P2P industry slams FSA chair's P2P critique

Former FSA chair Adair Turner today argued that "the losses which will emerge from peer-to-peer lending over the next five to 10 years will make the bankers look like lending geniuses".

Related topics:  Specialist Lending
Rozi Jones
10th February 2016
Adair Turner

Speaking to the BBC, he argued that "you cannot lend money to small and medium sized enterprises without someone doing good credit underwriting".

Lord Turner also warned that "interest rates in the UK may not go up beyond 2% by 2020", claiming that the UK economy could be stuck with low interest rates "almost indefinitely".

However the peer-to-peer industry has hit back at Lord Turner's claims, calling them "incorrect and misleading".

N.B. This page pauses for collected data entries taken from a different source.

Calculated properties

HfZrO4 (I41/a), (110) surface, 3.6 Å film | GGA-PBE | valence band maximum below the vacuum level: 6.17 eV
Al2Ca3GaSb (Imm2) | GGA-PBE | calculated bandgap energy: 0.00 eV
AlO3Sc (R3c), Pb dopant on an Al site (PbAl), 12.5% Pb | GGA-PBE | M_tot per cell: 0.999 μB | maximum local spin moment: 0.246 μB
PSc (P63/mmc), (11-20) facet, 3.7 Å film | GGA-PBEsol | valence band maximum below the vacuum level: 5.35 eV
PtFeCo5Ni (Immm) | PET-OMat-S (machine-learned potential) | G_VRH: 89.68 GPa | VRH Young's modulus: 232.1 GPa | highest Γ-point phonon frequency of the simulation cell: 272.8 1/cm | ΔE_mix vs. Fm-3m PtFeNi6 and Fm-3m PtFeCo6: -2.776 meV atom⁻¹
Ge2S5Sc2 (P-3m1) | LDA | formation energy: -1.27 eV atom⁻¹
AlCoMnSi (F-43m) | MACE-MPA-0 (machine-learned potential) | bulk modulus B: 184 GPa
E-phase NiSiTi, (001) facet, 14.1 Å film | SevenNet-0 (machine-learned potential) | surface energy γ: 2.03 J/m2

Computed values

Q: What does MACE-MPA-0 (machine-learned potential) give for Cs2Rb3AgO2Te [Pmm2]?
A: The Voigt–Reuss–Hill shear modulus is 8.36 GPa, the Hill-averaged Young's modulus is 21.78 GPa, the frequency of the highest optical mode at Γ in the computed cell is 504.2 cm-1, the mixing energy relative to Cs5AgO2Te and Rb5AgO2Te in the P4/mmm structure is 2.634 meV per atom, the Poisson's ratio (Voigt–Reuss–Hill average) is 0.303 and the aggregate compressional wave velocity VP is 2.751 km/s.

Task: estimate the SevenNet-l3i5 (machine-learned potential) result for Y3RhIn2Al3 [P-62m].
Answer: Voigt–Reuss–Hill shear modulus 30.78 GPa, Hill-averaged Young's modulus 81.21 GPa, elastic modulus C11 105.0 GPa, elastic modulus C12 56.60 GPa, elastic modulus C13 57.47 GPa and elastic modulus C33 122.3 GPa

Task: estimate the LDA+U result for Sc2ZnHfO6 [R3].
Answer: Voigt–Reuss–Hill shear modulus 71.24 GPa, Hill-averaged Young's modulus 190.1 GPa, elastic modulus C11 324.1 GPa, elastic modulus C12 175.4 GPa and elastic modulus C13 123.8 GPa

Task: estimate the SevenNet-0 (machine-learned potential) result for Ag2SiTe3 [P21/c].
Answer: Voigt–Reuss–Hill shear modulus 8.37 GPa, Hill-averaged Young's modulus 22.64 GPa, Poisson's ratio (Voigt–Reuss–Hill average) 0.352, aggregate compressional wave velocity VP 2.510 km/s, polycrystalline shear wave velocity 1.200 km/s and Debye temperature (elastic) 129.6 K

Task: estimate the DFT (PBEsol) result for Li3AlGa2O6 [P-31m].
Answer: Voigt–Reuss–Hill shear modulus 61.15 GPa, Hill-averaged Young's modulus 158.8 GPa and Poisson's ratio (Voigt–Reuss–Hill average) 0.298

Task: estimate the PET-OMat-S (machine-learned potential) result for Ba3Mg2Cu2As4 [P-3m1].
Answer: Voigt–Reuss–Hill shear modulus 32.97 GPa, Hill-averaged Young's modulus 80.79 GPa, elastic modulus C11 96.76 GPa, elastic modulus C12 28.69 GPa, elastic modulus C13 25.47 GPa and elastic modulus C33 88.79 GPa

Task: estimate the PET-MAD-S 1.6 (machine-learned potential) result for BaHgBiH [P4/nmm].
Answer: Voigt–Reuss–Hill shear modulus 16.31 GPa, Hill-averaged Young's modulus 41.90 GPa, elastic modulus C11 58.18 GPa, elastic modulus C12 21.87 GPa, elastic modulus C13 23.54 GPa and elastic modulus C33 41.14 GPa

Task: estimate the DFT (PBEsol) result for ordered SnSe0.2Te0.8 [C2/m].
Answer: Voigt–Reuss–Hill shear modulus 30.51 GPa, Hill-averaged Young's modulus 75.70 GPa, frequency of the highest optical mode at Γ in the computed cell 121.7 cm-1, Poisson's ratio (Voigt–Reuss–Hill average) 0.240, aggregate compressional wave velocity VP 3.697 km/s and polycrystalline shear wave velocity 2.161 km/s

Q: What does MACE-MPA-0 (machine-learned potential) give for BaCuSn3 [I4mm]?
A: The Voigt–Reuss–Hill shear modulus is 16.55 GPa, the Hill-averaged Young's modulus is 44.47 GPa, the elastic modulus C11 is 60.36 GPa, the elastic modulus C12 is 40.93 GPa, the elastic modulus C13 is 38.95 GPa and the elastic modulus C33 is 69.19 GPa.

Q: What does MACE-MPA-0 (machine-learned potential) give for ZrSc3Au4 [I4mm]?
A: The Voigt–Reuss–Hill shear modulus is 36.16 GPa, the Hill-averaged Young's modulus is 96.00 GPa, the frequency of the highest optical mode at Γ in the computed cell is 185.5 cm-1, the Poisson's ratio (Voigt–Reuss–Hill average) is 0.327, the aggregate compressional wave velocity VP is 3.680 km/s and the polycrystalline shear wave velocity is 1.864 km/s.

Q: What does PET-MAD-S 1.6+D3(BJ) (machine-learned potential) give for AgCd2AlTe4 [I-42m]?
A: The Voigt–Reuss–Hill shear modulus is 13.63 GPa, the Hill-averaged Young's modulus is 37.07 GPa, the elastic modulus C11 is 54.83 GPa, the elastic modulus C12 is 38.98 GPa, the elastic modulus C13 is 38.67 GPa and the elastic modulus C33 is 53.39 GPa.

Q: What does PET-OMAD-S (machine-learned potential) give for CaScPt2Al [I-4m2]?
A: The Voigt–Reuss–Hill shear modulus is 25.09 GPa, the Hill-averaged Young's modulus is 69.43 GPa, the elastic modulus C11 is 111.0 GPa, the elastic modulus C12 is 90.53 GPa, the elastic modulus C13 is 82.90 GPa and the elastic modulus C33 is 176.4 GPa.

Q: What does MACE-MPA-0 (machine-learned potential) give for InGa2Al3As4Bi2 [Cm]?
A: The Voigt–Reuss–Hill shear modulus is 21.20 GPa, the Hill-averaged Young's modulus is 55.64 GPa, the frequency of the highest optical mode at Γ in the computed cell is 314.5 cm-1, the Poisson's ratio (Voigt–Reuss–Hill average) is 0.312, the aggregate compressional wave velocity VP is 3.829 km/s and the polycrystalline shear wave velocity is 2.002 km/s.

Task: estimate the HISS result for SrCuO6I [P312].
Answer: Voigt–Reuss–Hill shear modulus 53.96 GPa, Hill-averaged Young's modulus 138.7 GPa, elastic modulus C11 231.2 GPa, elastic modulus C12 96.40 GPa, elastic modulus C13 58.32 GPa and elastic modulus C33 132.2 GPa

Q: What does PBEsol0 give for Mg2Cd3ZnO6 [C2]?
A: The Voigt–Reuss–Hill shear modulus is 24.56 GPa, the Hill-averaged Young's modulus is 68.08 GPa, the frequency of the highest optical mode at Γ in the computed cell is 652.8 cm-1, the mixing energy relative to Mg5ZnO6 and Cd5ZnO6 in the P-4m2 structure is 2.980 meV per atom, the Poisson's ratio (Voigt–Reuss–Hill average) is 0.386 and the aggregate compressional wave velocity VP is 5.375 km/s.

Q: What does r2SCAN meta-GGA give for Ag2PbS3 [Cmc21]?
A: The Voigt–Reuss–Hill shear modulus is 10.84 GPa, the Hill-averaged Young's modulus is 30.40 GPa, the Poisson's ratio (Voigt–Reuss–Hill average) is 0.402, the aggregate compressional wave velocity VP is 3.429 km/s, the polycrystalline shear wave velocity is 1.387 km/s and the Debye temperature (elastic) is 158.9 K.

Q: What does PET-OMat-S (machine-learned potential) give for PtNiCu2 [I4/mmm]?
A: The Voigt–Reuss–Hill shear modulus is 55.70 GPa, the Hill-averaged Young's modulus is 151.4 GPa, the ΔE (vs. P4/mmm phase) is 5.09 meV per atom, the Poisson's ratio (Voigt–Reuss–Hill average) is 0.359, the aggregate compressional wave velocity VP is 4.489 km/s and the polycrystalline shear wave velocity is 2.106 km/s.

Task: estimate the DFT (PBEsol) result for Ge3N2O3 [Cmcm].
Answer: Voigt–Reuss–Hill shear modulus 92.25 GPa, Hill-averaged Young's modulus 237.2 GPa, Poisson's ratio (Voigt–Reuss–Hill average) 0.286, aggregate compressional wave velocity VP 7.357 km/s and polycrystalline shear wave velocity 4.029 km/s

Q: What does PET-OMat-S (machine-learned potential) give for Y4RuCo [I422]?
A: The Voigt–Reuss–Hill shear modulus is 14.03 GPa, the Hill-averaged Young's modulus is 39.37 GPa, the elastic modulus C11 is 108.0 GPa, the elastic modulus C12 is 62.26 GPa, the elastic modulus C13 is 40.13 GPa and the elastic modulus C33 is 111.6 GPa.

Q: What does PET-OMat-S (machine-learned potential) give for AuIrTe2 [R-3m]?
A: The Voigt–Reuss–Hill shear modulus is 24.53 GPa, the Hill-averaged Young's modulus is 66.67 GPa, the elastic modulus C11 is 107.9 GPa, the elastic modulus C12 is 46.09 GPa, the elastic modulus C13 is 56.54 GPa and the elastic modulus C33 is 214.4 GPa.

Q: What does PET-OMat-S (machine-learned potential) give for B7N6P [R3m]?
A: The Voigt–Reuss–Hill shear modulus is 247.9 GPa, the Hill-averaged Young's modulus is 586.8 GPa, the elastic modulus C11 is 606.8 GPa, the elastic modulus C12 is 156.5 GPa, the elastic modulus C13 is 125.0 GPa and the elastic modulus C33 is 765.1 GPa.

Q: What does BEEF-vdW give for Ag2ZnSiS2TeSe [Cm]?
A: The Voigt–Reuss–Hill shear modulus is 15.19 GPa, the Hill-averaged Young's modulus is 40.83 GPa, the frequency of the highest optical mode at Γ in the computed cell is 432.4 cm-1, the Poisson's ratio (Voigt–Reuss–Hill average) is 0.344, the aggregate compressional wave velocity VP is 3.642 km/s and the polycrystalline shear wave velocity is 1.775 km/s.

Q: What does PET-OMat-S+D3(BJ) (machine-learned potential) give for ordered Ba0.5Ca0.5As [P-6m2]?
A: The Voigt–Reuss–Hill shear modulus is 18.93 GPa, the Hill-averaged Young's modulus is 48.99 GPa, the elastic modulus C11 is 59.40 GPa, the elastic modulus C12 is 36.31 GPa, the elastic modulus C13 is 22.44 GPa and the elastic modulus C33 is 75.55 GPa.

Task: estimate the rVV10 result for PtSn2S5Se [P3m1].
Answer: Voigt–Reuss–Hill shear modulus 22.50 GPa, Hill-averaged Young's modulus 57.08 GPa, elastic modulus C11 128.9 GPa, elastic modulus C12 40.04 GPa and elastic modulus C13 22.75 GPa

Christian Faes, co-founder & chief executive of LendInvest, said:

"I don't think we can trust the person who presided over the worst financial meltdown in history to tell us who are or aren't lending geniuses.

"His comments also do the FCA a disservice. Having just returned from meeting P2P companies in China, I've seen the real P2P wild west in action. The FCA is doing the right thing by regulating our industry. It might cause a shakeout, but this is a good thing and will leave the lenders that remain stronger, more confident and more credible.

"These comments are self-serving and timed to drum up more sales of Lord Turner's book on Amazon. Surely he is conflicted too, given that he's now regulator-turned-banker himself."

Landbay CEO John Goodall added:
 
“To presume that all platforms use automated underwriting processes is incorrect and misleading. The peer-to-peer industry is both broad and diverse, and to paint it with a single brush stroke as dangerous is ultimately unhelpful for consumers.

“To write off peer-to-peer lending now is to ignore the same innovation which has permanently transformed the global hotel accommodation and taxi industries.”